───── Excerpted passage

A second, so far unpublished, study by the Urban Institute found a similar but smaller result — the growth in employer provided coverage was about half what Rand reported, according to Genevieve M. Kenney, a health economist with the Institute.

These studies, which rely on much smaller sample sizes than more authoritative government surveys, leave several questions unanswered. Chief among them is whether the increase reflects more workers accepting existing offers of insurance or more companies choosing to offer insurance. Nor is it clear whether the increase is occurring at small businesses, big businesses or both.

According to the latest data from the Census Bureau, businesses with 500 or more workers employ 51 percent of the workforce, while those with fewer than 500 workers have 49 percent. (Those with fewer than 100 workers employ 35 percent.)

To gauge what might be happening now, we can turn to the experience in Massachusetts, where a 2006 health care overhaul served as the model for the Affordable Care Act. And the Massachusetts experience is striking. There, too, in the first year after the overhaul took effect, the number of people insured through an employer grew — not by as much as the RAND and Urban Institute data project, but Massachusetts employers already covered a higher share of the state's residents than employers across America do today.

In the Bay State, the increase did not come from more workers deciding to accept existing offers of health insurance. According to data collected by the state, the so-called take-up rate in 2007 was the same as in 2005, 78 percent. What did change was the number of companies offering insurance. In 2005, 60 percent of the smallest companies — those with between two and nine employees — offered insurance; in 2007, that share shot up to 67 percent, a 12 percent increase. Interestingly, the effect was delayed among companies with between 10 and 50 employees. In 2007, the offer rate among those companies had not changed much from 2005. By 2009, though, the rate had increased to 92 percent from 88 percent before falling again in 2010. Across all Massachusetts businesses, most of which are small, the share offering health insurance increased about 10 percent from 2005 to 2010.

In a 2011 paper recapping the effects of the Massachusetts overhaul on insurance coverage there, Jonathan Gruber, a health economist who helped design the Affordable Care Act, argued that the pressure the individual mandate placed on people to have insurance forced more employers to offer it. "There is no obvious explanation for this increase in employer offering as the law introduces incentives for employers to drop insurance (by covering their low income employees outside the employer setting) and does little to penalize those firms that do drop coverage," he wrote. "The best potential explanation for this result is that there was a non-market impact of the mandate on employer behavior, with employees demanding coverage to meet the mandate and employers increasing coverage to meet the demand."

What was happening in the rest of the United States at that time? In the early 2000s, Massachusetts companies offered health insurance at a rate similar to the country as a whole. (The national rates for offering insurance have been reported over the years in the Kaiser Family Foundation's annual Employer Health Benefits Survey.) This was in large part driven by the smallest companies, which make up the largest share of all businesses. In those years, the share of very small Massachusetts companies that offered insurance closely tracked the national share, while the state's bigger small businesses (especially those with 10 to 24 employees) were more likely to offer employees insurance.

──────────

* Task requirements *
According to the passage on employer-provided health insurance, what was the take-up rate in Massachusetts in 2007?

───── Data extract

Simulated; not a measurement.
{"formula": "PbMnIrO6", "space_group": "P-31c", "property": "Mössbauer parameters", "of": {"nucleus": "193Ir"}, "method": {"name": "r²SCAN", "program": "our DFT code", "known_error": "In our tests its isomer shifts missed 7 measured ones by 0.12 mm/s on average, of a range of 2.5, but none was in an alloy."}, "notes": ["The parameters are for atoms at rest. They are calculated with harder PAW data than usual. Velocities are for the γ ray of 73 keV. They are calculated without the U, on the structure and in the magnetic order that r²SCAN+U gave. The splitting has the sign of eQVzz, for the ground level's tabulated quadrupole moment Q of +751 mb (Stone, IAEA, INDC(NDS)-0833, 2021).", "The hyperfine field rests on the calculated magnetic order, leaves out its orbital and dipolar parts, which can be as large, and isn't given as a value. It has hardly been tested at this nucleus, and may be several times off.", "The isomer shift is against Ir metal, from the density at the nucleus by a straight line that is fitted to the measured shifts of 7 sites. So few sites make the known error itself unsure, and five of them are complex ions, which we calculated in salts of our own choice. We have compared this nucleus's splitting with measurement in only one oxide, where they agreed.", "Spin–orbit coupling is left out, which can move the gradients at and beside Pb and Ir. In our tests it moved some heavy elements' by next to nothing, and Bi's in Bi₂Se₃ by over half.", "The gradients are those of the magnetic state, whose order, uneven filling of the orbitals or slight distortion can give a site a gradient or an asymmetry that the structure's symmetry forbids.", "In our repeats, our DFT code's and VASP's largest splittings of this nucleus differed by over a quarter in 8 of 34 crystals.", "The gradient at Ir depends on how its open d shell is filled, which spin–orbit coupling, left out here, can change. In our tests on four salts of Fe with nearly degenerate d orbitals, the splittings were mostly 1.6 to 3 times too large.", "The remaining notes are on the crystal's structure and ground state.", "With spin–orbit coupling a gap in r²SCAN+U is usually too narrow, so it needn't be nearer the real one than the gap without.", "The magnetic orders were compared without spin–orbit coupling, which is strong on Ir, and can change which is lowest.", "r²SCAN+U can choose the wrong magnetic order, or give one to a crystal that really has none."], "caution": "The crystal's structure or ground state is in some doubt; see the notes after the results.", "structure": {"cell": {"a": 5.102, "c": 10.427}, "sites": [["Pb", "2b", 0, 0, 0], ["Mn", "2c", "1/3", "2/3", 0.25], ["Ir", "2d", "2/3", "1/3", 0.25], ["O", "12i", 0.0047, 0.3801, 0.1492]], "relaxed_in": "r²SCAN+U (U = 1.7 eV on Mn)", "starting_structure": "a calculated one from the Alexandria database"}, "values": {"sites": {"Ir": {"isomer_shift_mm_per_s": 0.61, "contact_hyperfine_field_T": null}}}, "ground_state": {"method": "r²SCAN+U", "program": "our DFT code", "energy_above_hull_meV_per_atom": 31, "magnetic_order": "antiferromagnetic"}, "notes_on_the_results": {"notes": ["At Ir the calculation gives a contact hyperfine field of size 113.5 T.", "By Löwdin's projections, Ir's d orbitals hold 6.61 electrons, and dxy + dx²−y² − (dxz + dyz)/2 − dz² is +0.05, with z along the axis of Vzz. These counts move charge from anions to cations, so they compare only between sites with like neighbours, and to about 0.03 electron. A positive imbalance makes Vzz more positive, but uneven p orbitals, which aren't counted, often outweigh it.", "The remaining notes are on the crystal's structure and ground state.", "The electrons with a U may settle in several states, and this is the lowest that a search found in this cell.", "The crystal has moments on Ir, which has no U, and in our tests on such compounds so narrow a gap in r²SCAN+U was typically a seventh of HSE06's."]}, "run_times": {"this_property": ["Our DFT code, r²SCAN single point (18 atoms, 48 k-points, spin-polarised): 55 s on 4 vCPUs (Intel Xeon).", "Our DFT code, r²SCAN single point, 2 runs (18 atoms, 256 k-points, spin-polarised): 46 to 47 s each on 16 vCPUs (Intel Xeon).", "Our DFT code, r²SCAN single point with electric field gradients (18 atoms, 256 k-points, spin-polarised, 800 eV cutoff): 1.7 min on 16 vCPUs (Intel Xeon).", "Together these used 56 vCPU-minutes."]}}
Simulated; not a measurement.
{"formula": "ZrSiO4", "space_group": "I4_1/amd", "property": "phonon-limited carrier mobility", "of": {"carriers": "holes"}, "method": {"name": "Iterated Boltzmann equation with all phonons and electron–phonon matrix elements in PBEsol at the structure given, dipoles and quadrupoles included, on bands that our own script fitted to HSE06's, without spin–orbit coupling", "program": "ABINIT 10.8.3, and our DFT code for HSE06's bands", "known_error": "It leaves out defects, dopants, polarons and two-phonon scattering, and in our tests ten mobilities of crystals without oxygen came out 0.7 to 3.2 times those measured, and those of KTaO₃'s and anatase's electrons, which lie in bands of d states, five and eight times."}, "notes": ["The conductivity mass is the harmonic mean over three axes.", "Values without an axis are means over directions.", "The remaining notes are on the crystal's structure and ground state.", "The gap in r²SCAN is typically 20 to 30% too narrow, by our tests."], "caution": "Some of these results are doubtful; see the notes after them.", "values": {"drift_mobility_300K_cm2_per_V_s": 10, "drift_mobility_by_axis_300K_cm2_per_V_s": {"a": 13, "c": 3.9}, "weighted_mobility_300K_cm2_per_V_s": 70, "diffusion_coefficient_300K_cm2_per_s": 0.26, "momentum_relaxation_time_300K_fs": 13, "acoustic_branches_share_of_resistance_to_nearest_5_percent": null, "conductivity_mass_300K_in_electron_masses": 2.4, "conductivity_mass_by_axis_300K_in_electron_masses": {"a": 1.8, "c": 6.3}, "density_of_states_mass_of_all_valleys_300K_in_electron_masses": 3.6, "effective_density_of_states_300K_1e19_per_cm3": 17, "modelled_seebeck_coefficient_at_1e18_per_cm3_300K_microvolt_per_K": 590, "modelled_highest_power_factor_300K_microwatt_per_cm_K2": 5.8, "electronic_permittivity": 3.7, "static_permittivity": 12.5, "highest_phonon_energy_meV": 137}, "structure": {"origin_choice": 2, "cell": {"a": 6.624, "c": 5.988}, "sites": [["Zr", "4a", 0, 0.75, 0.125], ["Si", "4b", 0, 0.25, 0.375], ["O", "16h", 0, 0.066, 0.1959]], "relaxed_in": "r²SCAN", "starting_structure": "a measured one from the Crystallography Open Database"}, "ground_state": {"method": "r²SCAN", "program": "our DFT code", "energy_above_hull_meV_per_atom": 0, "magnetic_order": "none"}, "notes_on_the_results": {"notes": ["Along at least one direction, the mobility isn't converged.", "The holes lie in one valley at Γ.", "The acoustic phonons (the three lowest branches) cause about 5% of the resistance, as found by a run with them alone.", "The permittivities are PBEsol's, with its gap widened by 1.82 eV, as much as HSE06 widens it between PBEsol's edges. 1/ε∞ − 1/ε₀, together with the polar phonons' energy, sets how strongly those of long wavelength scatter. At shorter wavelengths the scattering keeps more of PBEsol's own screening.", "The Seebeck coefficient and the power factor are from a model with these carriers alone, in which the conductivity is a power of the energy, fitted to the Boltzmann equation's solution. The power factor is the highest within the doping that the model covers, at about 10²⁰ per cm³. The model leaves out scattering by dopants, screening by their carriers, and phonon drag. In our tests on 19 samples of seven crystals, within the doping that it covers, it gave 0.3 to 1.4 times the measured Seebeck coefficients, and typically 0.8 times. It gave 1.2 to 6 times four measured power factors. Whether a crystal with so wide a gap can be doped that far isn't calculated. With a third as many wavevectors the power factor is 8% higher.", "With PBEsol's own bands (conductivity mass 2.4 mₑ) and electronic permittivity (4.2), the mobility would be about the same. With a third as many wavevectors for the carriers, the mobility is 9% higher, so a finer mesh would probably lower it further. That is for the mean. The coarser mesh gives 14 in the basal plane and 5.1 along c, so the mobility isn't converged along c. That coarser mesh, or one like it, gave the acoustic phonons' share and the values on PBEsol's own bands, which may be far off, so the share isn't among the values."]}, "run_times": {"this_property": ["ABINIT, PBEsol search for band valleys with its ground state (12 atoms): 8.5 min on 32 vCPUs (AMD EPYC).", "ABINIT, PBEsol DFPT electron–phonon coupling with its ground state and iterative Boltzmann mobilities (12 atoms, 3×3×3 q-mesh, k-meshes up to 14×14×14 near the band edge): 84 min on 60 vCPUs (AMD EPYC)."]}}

──────────

* Response for this exercise *
78 percent